Rodger McCoy

Coach, Mentor and Inspiration

Swim Coach Rodger McCoy advises a student. Photo: Ellen Boomer

When swim coach Rodger McCoy stepped up to the microphone at a surprise luncheon given in his honor, he responded to the afternoon of accolades by saying to his swimmers, “I reflect what I see in each and every one of you. I try to find the best in you and instill that in you as your mantra for your daily use.” Coach McCoy’s generous spirit and dedication have drawn a loyal following of even the most reluctant swimmers for nearly 30 years, inspiring one young swimmer named Blake to thank Coach McCoy, “from the bottom of my heart to the top of  my brain.” In February, he was the honored for his service to the community during the DC Parks and Recreation Department’s (DPR) 26th Annual Black History Invitational Swim Meet, an award that was given posthumously to Dr. Martin Luther King, Jr.

Dedicated Coach

Despite his years of service as a senior coach for the DPR, Coach McCoy prefers to talk about his swimmers rather than about himself. On a bright Tuesday morning, Rodger was at Hains Point, coaching several swimmers from the Water Wizards, a dedicated group of about 100 novice and experienced swimmers, ages 50 and up. While we talked, Rodger kept his eyes on his swimmers and checked in with one man, asking, “How’s your lower back today?” and questioning another swimmer’s kicking style, asking “Why are your hips that far under the water? You’re working hard and you should be hardly working!” Coach McCoy believes that part of his job is to remind swimmers to “Relax and enjoy swimming,” knowing that, if something is amiss with their strokes, they are probably thinking too much and not relying enough on their muscle memory.

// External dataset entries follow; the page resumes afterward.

Relaxed surfaces of Zr2PbC (P63/mmc)

Miller indices refer to the conventional cell with roughly a = 3.4 Å, c = 14.8 Å. A slab's termination, or an adsorbate's site, needn't be the most stable one. Unless it was free, the lattice is the bulk crystal's, which may come from another functional.

A (0001) slab with Pb beyond the crystal's formula (C2Pb3Zr4), relaxed in r2SCAN:
9
Lattice="3.4072 0 0 -1.7036 2.9507 0 0 0 29.8633" pbc="T T F"
Pb 1.704 0.984 7.296
Zr 0 1.967 9.993
C 0 0 11.226
Zr 1.704 0.984 12.444
Pb 0 1.967 14.932
Zr 1.704 0.984 17.419
C 0 0 18.637
Zr 0 1.967 19.87
Pb 1.704 0.984 22.567

A (0001) slab with CZr2 beyond the crystal's formula (C3Pb2Zr6), relaxed in r2SCAN:
11
Lattice="3.4072 0 0 -1.7036 2.9507 0 0 0 32.3049" pbc="T T F"
Zr 0 1.967 7.512
C 0 0 8.721
Zr 1.704 0.984 9.952
Pb 0 1.967 12.444
Zr 1.704 0.984 14.927
C 0 0 16.152
Zr 0 1.967 17.378
Pb 1.704 0.984 19.861
Zr 0 1.967 22.353
C 0 0 23.584
Zr 1.704 0.984 24.793

Relaxed structures: GeSnO4

In GeSnO4, one Ge atom in 4 was replaced by Al, In or Bi. All runs used one cell of 24 atoms, in which the atoms and the lattice relaxed.

Al substituting for Ge in GeSnO4 (Cmmm), 1 in 4, relaxed in PBEsol (Quantum ESPRESSO):
{"group": "Immm", "cell": {"a": 6.466, "b": 6.552, "c": 12.231}, "sites": [["Al", "2d", 0, 0.5, 0], ["Ge", "2b", 0, 0.5, 0.5], ["Ge", "4j", 0, 0.5, 0.248], ["O", "4e", 0.2083, 0, 0], ["O", "4f", 0.2107, 0, 0.5], ["O", "8l", 0, 0.3162, 0.1267], ["O", "8l", 0, 0.318, 0.3751], ["O", "8m", 0.2088, 0, 0.2511], ["Sn", "4i", 0, 0, 0.1259], ["Sn", "4i", 0, 0, 0.3769]]}

In substituting for Ge in GeSnO4 (Cmmm), 1 in 4, relaxed in PBEsol (Quantum ESPRESSO):
{"group": "Immm", "cell": {"a": 6.598, "b": 6.621, "c": 12.429}, "sites": [["Ge", "2b", 0, 0.5, 0.5], ["Ge", "4j", 0, 0.5, 0.2553], ["In", "2d", 0, 0.5, 0], ["O", "4e", 0.2033, 0, 0], ["O", "4f", 0.1921, 0, 0.5], ["O", "8l", 0, 0.3089, 0.1427], ["O", "8l", 0, 0.3194, 0.3777], ["O", "8m", 0.2086, 0, 0.2506], ["Sn", "4i", 0, 0, 0.1273], ["Sn", "4i", 0, 0, 0.3744]]}

Bi substituting for Ge in GeSnO4 (Cmmm), 1 in 4, relaxed in PBEsol (Quantum ESPRESSO):
{"group": "Immm", "cell": {"a": 6.636, "b": 6.651, "c": 12.538}, "sites": [["Bi", "2d", 0, 0.5, 0], ["Ge", "2b", 0, 0.5, 0.5], ["Ge", "4j", 0, 0.5, 0.2585], ["O", "4e", 0.2018, 0, 0], ["O", "4f", 0.1839, 0, 0.5], ["O", "8l", 0, 0.3086, 0.144], ["O", "8l", 0, 0.3189, 0.3785], ["O", "8m", 0.2085, 0, 0.2493], ["Sn", "4i", 0, 0, 0.1272], ["Sn", "4i", 0, 0, 0.3703]]}

Relaxed structures: MgCuO2

The crystal structure of MgCuO2 was changed from Pm to R-3m or P3m1. The composition was held, and the atoms and the lattice relaxed within each structure's symmetry.

MgCuO2 (R-3m), spin-polarized, unstable to distortion according to a learned potential, relaxed in PBE (VASP):
{"group": "R-3m", "cell": {"a": 3.033, "c": 14.622}, "sites": [["Cu", "3b", 0, 0, 0.5], ["Mg", "3a", 0, 0, 0], ["O", "6c", 0, 0, 0.253]]}

MgCuO2 (P-6m2), unstable to distortion according to a learned potential, relaxed in PBE (VASP):
{"group": "P-6m2", "cell": {"a": 3.533, "c": 4.152}, "sites": [["Cu", "1d", "1/3", "2/3", 0.5], ["Mg", "1a", 0, 0, 0], ["O", "1b", 0, 0, 0.5], ["O", "1c", "1/3", "2/3", 0]]}

Relaxed point defects in Hf2TaC3 (Pnma)

Each is one defect in a periodic cell, named by the atoms that it adds and removes. Nearby atoms may have rearranged, and its site needn't be the most stable one. Unless it was free, the lattice is the bulk crystal's, which may come from another functional.

One interstitial Be atom (BeC48Hf32Ta16), relaxed in r2SCAN with the lattice free:
97
Lattice="6.4783 9.19 -0.0048 -6.4729 9.1861 -0.0065 -6.4744 -0.0079 9.7151" pbc="T T T"
Be -2.514 4.637 0.693
C -0.828 1.127 0.78
Hf -0.668 3.336 0.813
C -3.938 5.708 0.76
C -0.923 5.695 0.765
C 2.451 5.726 0.775
Hf -0.825 8.029 0.802
Ta -4.049 8.072 0.819
Ta 2.431 8.065 0.806
C -4.012 10.339 0.778
C -0.859 10.319 0.773
C 2.427 10.295 0.782
Ta 2.227 12.418 0.822
Ta -4.003 12.605 0.8
Hf -0.858 12.626 0.79
C -0.826 14.927 0.771
Hf -0.804 17.223 0.792
Hf -2.43 1.154 2.429
C -2.439 3.496 2.352
Hf 0.819 5.742 2.425
C -5.648 8.027 2.412
C 0.796 8.023 2.421
C 4.052 8.047 2.411
C -2.432 8.061 2.429
Hf -5.646 10.314 2.421
Hf -2.432 10.331 2.433
Hf 0.775 10.305 2.422
C -5.646 12.631 2.439
C -2.425 12.64 2.419
C 0.786 12.622 2.423
Hf -2.431 14.942 2.41
Hf 0.806 14.933 2.412
Hf -2.419 5.843 2.61
Hf -4.057 3.452 4.044
Ta -7.284 8.059 4.01
Hf 2.425 8.053 4.026
Hf -4.041 12.635 4.044
Ta -0.812 12.625 4.017
C -4.078 14.935 4.039
C -0.765 14.931 4.041
Ta -0.776 3.439 4.059
C -0.768 5.745 4.091
C -4.077 5.754 4.076
Hf -4.062 8.058 4.067
Ta -0.789 8.077 4.061
C -4.071 10.345 4.071
C -0.789 10.347 4.071
C 2.397 10.346 4.054
C -7.254 10.352 4.05
C -5.694 3.455 5.638
C -2.392 3.454 5.625
C -5.684 8.046 5.63
C 0.785 8.048 5.631
C -8.87 8.06 5.602
C -2.392 8.05 5.648
Hf -8.892 10.35 5.638
C -5.688 12.643 5.636
Hf -2.409 14.946 5.592
Ta -5.667 5.749 5.671
Hf -2.414 5.752 5.701
Ta -5.666 10.333 5.665
Hf -2.418 10.35 5.666
Ta 0.809 10.342 5.662
C -2.398 12.643 5.651
Ta -5.669 14.944 5.663
C -7.275 5.758 7.241
Hf -7.259 8.075 7.241
C -4.033 14.956 7.25
Hf -4.054 17.265 7.211
C -4.045 1.164 7.271
Hf -7.272 3.447 7.285
Hf -4.032 3.446 7.274
C -4.05 5.742 7.289
Hf -4.038 8.045 7.27
Hf -0.8 8.048 7.292
C -7.281 10.35 7.257
C -4.04 10.342 7.288
C -0.81 10.349 7.288
Hf -7.283 12.632 7.289
Hf -4.03 12.638 7.276
C -7.264 14.929 7.279
Ta -8.886 5.97 8.645
Hf -5.639 1.125 8.891
C -5.619 3.435 8.912
Hf -5.653 5.739 8.9
Ta -2.429 5.777 8.894
C -5.64 8.025 8.917
C -2.447 8.029 8.919
C -8.923 8.082 8.878
Ta -8.906 10.3 8.887
Hf -5.686 10.295 8.882
Ta -2.421 10.294 8.885
C -8.931 12.649 8.911
C -5.651 12.609 8.921
Hf -5.635 14.931 8.898
C -5.619 17.218 8.914
C -2.469 12.681 8.993

Relaxed crystal structures

Ca2Rh3Sn5 (Cmc21), relaxed in r2SCAN:
{"group": "Cmc2_1", "cell": {"a": 4.464, "b": 26.473, "c": 7.202}, "sites": [["Ca", "4a", 0, 0.0227, 0], ["Ca", "4a", 0, 0.3265, 0.0313], ["Rh", "4a", 0, 0.1059, 0.7471], ["Rh", "4a", 0, 0.2764, 0.5395], ["Rh", "4a", 0, 0.4486, 0.7848], ["Sn", "4a", 0, 0.0973, 0.3732], ["Sn", "4a", 0, 0.205, 0.8263], ["Sn", "4a", 0, 0.2099, 0.2481], ["Sn", "4a", 0, 0.3784, 0.498], ["Sn", "4a", 0, 0.4518, 0.1675]]}

SrGa2Te4 (Cccm), relaxed in HSEsol:
{"group": "Cccm", "cell": {"a": 6.686, "b": 11.575, "c": 11.63}, "sites": [["Sr", "4a", 0, 0, 0.25], ["Ga", "8l", 0.0013, 0.2594, 0], ["Te", "8k", 0.25, 0.25, 0.1738], ["Te", "8l", 0.2351, 0.9237, 0]]}

CaMg2Bi2 (P3m1), relaxed in r2SCAN:
{"group": "P3m1", "cell": {"a": 4.891, "c": 7.356}, "sites": [["Mg", "1a", 0, 0, 0], ["Ca", "1b", "1/3", "2/3", 0.3426], ["Mg", "1c", "2/3", "1/3", 0.6372], ["Bi", "1b", "1/3", "2/3", 0.7759], ["Bi", "1c", "2/3", "1/3", 0.2006]]}

InAsTe3 (C2/m), relaxed in r2SCAN:
{"group": "C2/m", "cell": {"a": 14.318, "b": 4.274, "c": 11.026, "beta": 85.42}, "sites": [["In", "4i", 0.1678, 0, 0.1017], ["As", "4i", 0.6363, 0, 0.4778], ["Te", "4i", 0.0635, 0, 0.323], ["Te", "4i", 0.8033, 0, 0.3645], ["Te", "4i", 0.3684, 0, 0.06]]}

Relaxed point defects in Pt5TiSi (P4/mmm)

Each is one defect in a periodic cell, named by the atoms that it adds and removes. Nearby atoms may have rearranged, and its site needn't be the most stable one. Unless it was free, the lattice is the bulk crystal's, which may come from another functional.

One Pt vacancy (Pt39Si8Ti8), relaxed in r2SCAN:
55
Lattice="0 -7.8985 6.8275 -7.8985 0 6.8275 -15.797 -15.797 13.655" pbc="T T T"
Si -3.949 -3.949 3.414
Si 0 -3.949 3.414
Si -3.949 0 3.414
Pt -1.97 -3.952 4.882
Pt -3.952 -1.97 4.882
Pt -7.899 -7.899 6.828
Pt -3.949 -7.899 6.828
Ti -5.922 -5.922 6.828
Ti -1.951 -5.948 6.828
Pt -7.899 -3.949 6.828
Pt -3.949 -3.949 6.828
Ti -5.948 -1.951 6.828
Pt -7.899 -9.869 8.777
Pt -3.947 -9.868 8.773
Pt -9.869 -7.899 8.777
Pt -5.928 -7.899 8.777
Pt -7.899 -5.928 8.777
Pt -9.868 -3.947 8.773
Si -11.848 -11.848 10.241
Si -7.899 -11.848 10.241
Si -11.848 -7.899 10.241
Si -7.899 -7.899 10.28
Pt -9.868 -11.845 11.71
Pt -5.929 -11.845 11.71
Pt -11.845 -9.868 11.71
Pt -11.845 -5.929 11.71
Pt -7.899 -9.849 11.766
Pt -9.849 -7.899 11.766
Pt -5.948 -7.899 11.766
Pt -7.899 -5.948 11.766
Pt -11.848 -15.797 13.655
Ti -13.846 -13.846 13.655
Ti -9.875 -13.821 13.655
Pt -15.797 -11.848 13.655
Pt -11.848 -11.848 13.655
Ti -13.821 -9.875 13.655
Ti -9.849 -9.849 13.655
Pt -15.797 -17.747 15.544
Pt -17.747 -15.797 15.544
Pt -13.847 -15.797 15.544
Pt -15.797 -13.847 15.544
Pt -11.85 -17.767 15.6
Pt -11.85 -13.827 15.6
Pt -17.767 -11.85 15.6
Pt -13.827 -11.85 15.6
Si -15.797 -15.797 17.03
Pt -13.827 -19.749 18.537
Pt -15.797 -17.768 18.533
Pt -17.768 -15.797 18.533
Pt -13.826 -15.797 18.533
Pt -19.749 -13.827 18.537
Pt -15.797 -13.826 18.533
Ti -17.773 -17.773 20.483
Pt -19.744 -21.726 22.428
Pt -21.726 -19.744 22.428

Relaxed structures: W3N

In W3N, every W atom was replaced by V, Cr or Hf. Each began in the structure of W3N, and the atoms and the lattice relaxed within its symmetry.

W3N (P6322), relaxed in MS-B86bl (VASP):
{"group": "P6_322", "cell": {"a": 5.074, "c": 4.731}, "sites": [["N", "2d", "1/3", "2/3", 0.75], ["W", "6g", 0, 0.3205, 0.5]]}

W3N (P6322), relaxed in HSEsol (our DFT code):
{"group": "P6_322", "cell": {"a": 5.027, "c": 4.704}, "sites": [["N", "2d", "1/3", "2/3", 0.75], ["W", "6g", 0, 0.3212, 0.5]]}

W3N (P6322), relaxed in vdW-DF-C09 (SIESTA):
{"group": "P6_322", "cell": {"a": 5.079, "c": 4.73}, "sites": [["N", "2d", "1/3", "2/3", 0.75], ["W", "6g", 0, 0.3198, 0.5]]}

V3N (P6322), unstable to distortion according to a learned potential, relaxed in LDA (VASP):
{"group": "P6_322", "cell": {"a": 4.74, "c": 4.501}, "sites": [["N", "2d", "1/3", "2/3", 0.75], ["V", "6g", 0, 0.3339, 0.5]]}

V3N (P6322), unstable to distortion according to a learned potential, relaxed in MS-B86bl (VASP):
{"group": "P6_322", "cell": {"a": 4.795, "c": 4.595}, "sites": [["N", "2d", "1/3", "2/3", 0.75], ["V", "6g", 0, 0.3335, 0.5]]}

V3N (P6322), unstable to distortion according to a learned potential, relaxed in HSEsol (our DFT code):
{"group": "P6_322", "cell": {"a": 4.762, "c": 4.448}, "sites": [["N", "2d", "1/3", "2/3", 0.75], ["V", "6g", 0, 0.3404, 0.5]]}

Cr3N (P6322), relaxed in LDA (VASP):
{"group": "P6_322", "cell": {"a": 4.591, "c": 4.259}, "sites": [["Cr", "6g", 0, 0.3204, 0.5], ["N", "2d", "1/3", "2/3", 0.75]]}

Cr3N (P6322), relaxed in MS-B86bl (VASP):
{"group": "P6_322", "cell": {"a": 4.641, "c": 4.297}, "sites": [["Cr", "6g", 0, 0.3177, 0.5], ["N", "2d", "1/3", "2/3", 0.75]]}

Cr3N (P6322), relaxed in HSE06 (our DFT code):
{"group": "P6_322", "cell": {"a": 4.59, "c": 4.252}, "sites": [["Cr", "6g", 0, 0.3186, 0.5], ["N", "2d", "1/3", "2/3", 0.75]]}

Cr3N (P6322), relaxed in HSEsol (our DFT code):
{"group": "P6_322", "cell": {"a": 4.559, "c": 4.222}, "sites": [["Cr", "6g", 0, 0.3189, 0.5], ["N", "2d", "1/3", "2/3", 0.75]]}

Hf3N (P6322), relaxed in LDA (VASP):
{"group": "P6_322", "cell": {"a": 5.469, "c": 5.11}, "sites": [["Hf", "6g", 0, 0.3462, 0.5], ["N", "2d", "1/3", "2/3", 0.75]]}

Hf3N (P6322), relaxed in MS-B86bl (VASP):
{"group": "P6_322", "cell": {"a": 5.544, "c": 5.175}, "sites": [["Hf", "6g", 0, 0.3465, 0.5], ["N", "2d", "1/3", "2/3", 0.75]]}

Hf3N (P6322), relaxed in HSEsol (our DFT code):
{"group": "P6_322", "cell": {"a": 5.532, "c": 5.157}, "sites": [["Hf", "6g", 0, 0.3469, 0.5], ["N", "2d", "1/3", "2/3", 0.75]]}

Hf3N (P6322), relaxed in vdW-DF-C09 (SIESTA):
{"group": "P6_322", "cell": {"a": 5.524, "c": 5.164}, "sites": [["Hf", "6g", 0, 0.3446, 0.5], ["N", "2d", "1/3", "2/3", 0.75]]}

V3N (P6322), held on the lattice of W3N, relaxed in r2SCAN (our DFT code):
{"group": "P6_322", "cell": {"a": 5.076, "c": 4.737}, "sites": [["N", "2d", "1/3", "2/3", 0.75], ["V", "6g", 0, 0.3558, 0.5]]}

V3N (P6322), held on the lattice of W3N, relaxed in PBEsol (our DFT code):
{"group": "P6_322", "cell": {"a": 5.056, "c": 4.721}, "sites": [["N", "2d", "1/3", "2/3", 0.75], ["V", "6g", 0, 0.3552, 0.5]]}

V3N (P6322), held on the lattice of W3N, relaxed in LDA (VASP):
{"group": "P6_322", "cell": {"a": 5.036, "c": 4.7}, "sites": [["N", "2d", "1/3", "2/3", 0.75], ["V", "6g", 0, 0.3556, 0.5]]}

V3N (P6322), held on the lattice of W3N, relaxed in MS-B86bl (VASP):
{"group": "P6_322", "cell": {"a": 5.074, "c": 4.731}, "sites": [["N", "2d", "1/3", "2/3", 0.75], ["V", "6g", 0, 0.3512, 0.5]]}

V3N (P6322), held on the lattice of W3N, relaxed in HSE06 (our DFT code):
{"group": "P6_322", "cell": {"a": 5.054, "c": 4.728}, "sites": [["N", "2d", "1/3", "2/3", 0.75], ["V", "6g", 0, 0.3624, 0.5]]}

V3N (P6322), held on the lattice of W3N, relaxed in HSEsol (our DFT code):
{"group": "P6_322", "cell": {"a": 5.027, "c": 4.705}, "sites": [["N", "2d", "1/3", "2/3", 0.75], ["V", "6g", 0, 0.3619, 0.5]]}

Relaxed structures from a DFT study of the Σ5 (001) twist grain boundary in bcc Nb

They can include metastable forms and reference structures, such as a clean host or a free molecule. Learned potentials proposed many of the starting structures, and made any amorphous part.

One form of the boundary (Nb87), relaxed in r2SCAN:
87
Lattice="5.2232 -5.2232 0.0081 5.2232 5.2232 -0.0027 0.1457 -3.4095 29.0471" pbc="T T T"
Nb 4.696 -4.172 0.81
Nb 2.629 -0.004 0.848
Nb 6.777 2.083 0.801
Nb 3.632 3.13 0.834
Nb 5.744 -1.029 0.859
Nb 5.741 4.142 2.412
Nb 6.747 -3.139 2.494
Nb 3.631 -2.048 2.489
Nb 7.793 0.022 2.469
Nb 4.7 1.019 2.512
Nb 4.608 -4.209 3.943
Nb 8.768 -2.15 4.08
Nb 6.703 2.055 4.08
Nb 2.549 0.101 4.2
Nb 5.888 -1.088 4.255
Nb 3.49 -1.988 5.609
Nb 5.625 4.114 5.582
Nb 4.873 0.768 5.879
Nb 8.111 0.386 5.999
Nb 5.946 -3.45 6.167
Nb 8.538 -2.504 6.838
Nb 2.443 0.081 7.558
Nb 6.227 2.244 7.695
Nb 6.584 -0.984 7.799
Nb 4.749 -5.476 8.108
Nb 3.858 -2.415 8.102
Nb 5.96 -3.339 9.492
Nb 4.756 -0.002 9.456
Nb 8.922 -2.34 9.609
Nb 7.901 0.824 9.614
Nb 1.634 -1.276 9.751
Nb 3.796 -2.26 11.212
Nb 6.863 -1.189 11.171
Nb 2.706 0.861 11.205
Nb 5.86 1.914 11.23
Nb 4.762 -5.367 11.279
Nb 4.809 -0.161 12.829
Nb 5.828 -3.275 12.862
Nb 8.967 -2.246 12.854
Nb 1.665 -1.202 12.903
Nb 7.915 0.892 12.888
Nb 4.782 -5.375 14.518
Nb 3.745 -2.231 14.531
Nb 6.862 -1.209 14.512
Nb 2.692 0.892 14.522
Nb 5.825 1.935 14.525
Nb 8.942 -2.238 16.14
Nb 2.692 -4.331 16.155
Nb 5.798 -3.279 16.214
Nb 1.64 -1.194 16.189
Nb 4.779 -0.165 16.181
Nb 4.747 -5.354 17.814
Nb 7.901 -4.301 17.839
Nb 6.811 -1.179 17.832
Nb 5.845 1.927 17.764
Nb 3.744 -2.251 17.873
Nb 8.973 -2.164 19.292
Nb 2.706 -4.264 19.429
Nb 1.685 -1.1 19.434
Nb 5.851 -3.438 19.587
Nb 4.647 -0.101 19.551
Nb 6.749 -1.025 20.942
Nb 5.858 2.036 20.935
Nb 4.023 -2.456 21.244
Nb 4.38 -5.683 21.348
Nb 8.164 -3.521 21.485
Nb 2.069 -0.935 22.205
Nb 4.661 0.01 22.877
Nb 2.496 -3.825 23.045
Nb 5.734 -4.208 23.164
Nb 7.117 -1.452 23.434
Nb 4.982 -7.554 23.461
Nb 8.059 -3.541 24.843
Nb 4.719 -2.351 24.789
Nb 3.904 -5.495 24.964
Nb 1.839 -1.29 24.964
Nb 5.999 0.769 25.1
Nb 5.907 -4.459 26.532
Nb 3.86 -0.301 26.55
Nb 4.866 -7.582 26.631
Nb 2.814 -3.462 26.574
Nb 6.976 -1.391 26.555
Nb 6.975 -6.569 28.209
Nb 3.83 -5.522 28.243
Nb 7.978 -3.436 28.196
Nb 4.863 -2.411 28.185
Nb 5.911 0.732 28.234
Relaxed crystal structures

LiZnIn7Te8 (R3m), relaxed in r2SCAN+rVV10:
{"group": "R3m", "cell": {"a": 8.583, "c": 26.803}, "sites": [["Li", "3a", 0, 0, 0.887], ["Zn", "3a", 0, 0, 1.0008], ["In", "3a", 0, 0, 0.0973], ["In", "9b", 0.4962, 0.5038, 0.0013], ["In", "9b", 0.4974, 0.5026, 0.105], ["Te", "3a", 0, 0, 0.2799], ["Te", "9b", 0.5057, 0.4943, 0.2881], ["Te", "3a", 0, 0, 0.493], ["Te", "9b", 0.5006, 0.4994, 0.4892]]}

KNaIn2Te4 (P4/mcc), relaxed in r2SCAN+rVV10:
{"group": "P4/mcc", "cell": {"a": 8.438, "c": 7.257}, "sites": [["K", "2a", 0, 0, 0.25], ["Na", "2c", 0.5, 0.5, 0.25], ["In", "4f", 0, 0.5, 0.25], ["Te", "8m", 0.1875, 0.675, 0]]}

CsNa3In4Te8 (P4/mcc), relaxed in r2SCAN+rVV10:
{"group": "P4/mcc", "cell": {"a": 12.016, "c": 7.263}, "sites": [["Cs", "2a", 0, 0, 0.25], ["Na", "2c", 0.5, 0.5, 0.25], ["Na", "4f", 0, 0.5, 0.25], ["In", "8j", 0.2558, 0.2558, 0.25], ["Te", "8m", 0.0744, 0.2673, 0], ["Te", "8m", 0.4343, 0.2534, 0]]}

CsNa3In4Te8 (Cc), relaxed in r2SCAN+rVV10:
{"group": "Cc", "cell": {"a": 11.965, "b": 12.53, "c": 16.379, "beta": 100.67}, "sites": [["Cs", "4a", 0.466, 0.1985, 0.122], ["Na", "4a", 0.5287, 0.8935, 0.8981], ["Na", "4a", 0.2744, 0.1334, 0.6122], ["Na", "4a", 0.8905, 0.9722, 0.3858], ["In", "4a", 0.4163, 0.1958, 0.8511], ["In", "4a", 0.6302, 0.8311, 0.1563], ["In", "4a", 0.1892, 0.0893, 0.3414], ["In", "4a", 0.891, 0.9274, 0.6497], ["Te", "4a", 0.0719, 0.9481, 0.2279], ["Te", "4a", -0.0102, 0.4491, 0.2428], ["Te", "4a", 0.2389, 0.4407, 0.044], ["Te", "4a", 0.8359, 0.5405, 0.9506], ["Te", "4a", 0.3028, 0.2582, 0.2852], ["Te", "4a", 0.7605, 0.8375, 0.7589], ["Te", "4a", 0.4678, 0.2825, 0.5423], ["Te", "4a", 0.559, 0.6613, 0.4543]]}

CsNa3In4Te8 (Pccm), relaxed in r2SCAN+rVV10:
{"group": "Pccm", "cell": {"a": 16.84, "b": 8.575, "c": 7.261}, "sites": [["Cs", "2e", 0, 0, 0.25], ["Na", "2f", 0.5, 0, 0.25], ["Na", "4j", 0.2594, 0.5, 0.25], ["In", "2g", 0, 0.5, 0.25], ["In", "2h", 0.5, 0.5, 0.25], ["In", "4i", 0.2588, 0, 0.25], ["Te", "4q", 0.0989, 0.6619, 0], ["Te", "4q", 0.5911, 0.6776, 0], ["Te", "4q", 0.1733, 0.1891, 0], ["Te", "4q", 0.349, 0.8206, 0]]}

Surprisingly for a swimming coach, McCoy first learned to swim when his children were also learning. Although he grew up in Virginia Beach, McCoy said he had very basic swimming skills when he, his wife, and their oldest child learned to swim. Within a month, however, Coach McCoy said he became a more confident, capable swimmer, and he hasn’t slowed down since then. Fellow coach Rob Green remarked that, “Rodger is a constant…who people can count on, just as the sun rises and sets.” In fact, a typical day for Coach McCoy means getting to the pool at four-thirty in the morning and coaching until nine at night, often at various pools throughout DC.

Inspiring Mentor

In that time, he may be encouraging a six-year-old girl to try swimming for the first time or may be helping a ninety-year-old man perfect his butterfly stroke for the National Senior Games. His coaching duties run the age gamut from this group of Water Wizards to the DC Wave Swim Team, which is a youth swim team of 110 children ages five to eighteen. An eighth grader named Parrish, who just moved to DC from Richmond, feels that Coach McCoy knows her so well already that he “sees into [her] soul,” and “knows what to say and do” because “he always works for his swimmers.”

Another young swimmer named Liana remarked that, “no one else had that kind of influence” on her life, instilling her with enough confidence to return to swimming after a four-year break. Coach McCoy’s lasting influence was also evident when Miriam, another former swimmer, said Rodger inspired her to become a swim coach. Miriam thanked her former coach for “teaching coaches to carry the torch for the next generation of swimmers,” and for instilling “life lessons through the sport of swimming.” Although Coach McCoy “doesn’t like a lot of fanfare,” according to fellow coach Rob Green, his grateful swimmers had the opportunity to thank him for seeing the best in each of them.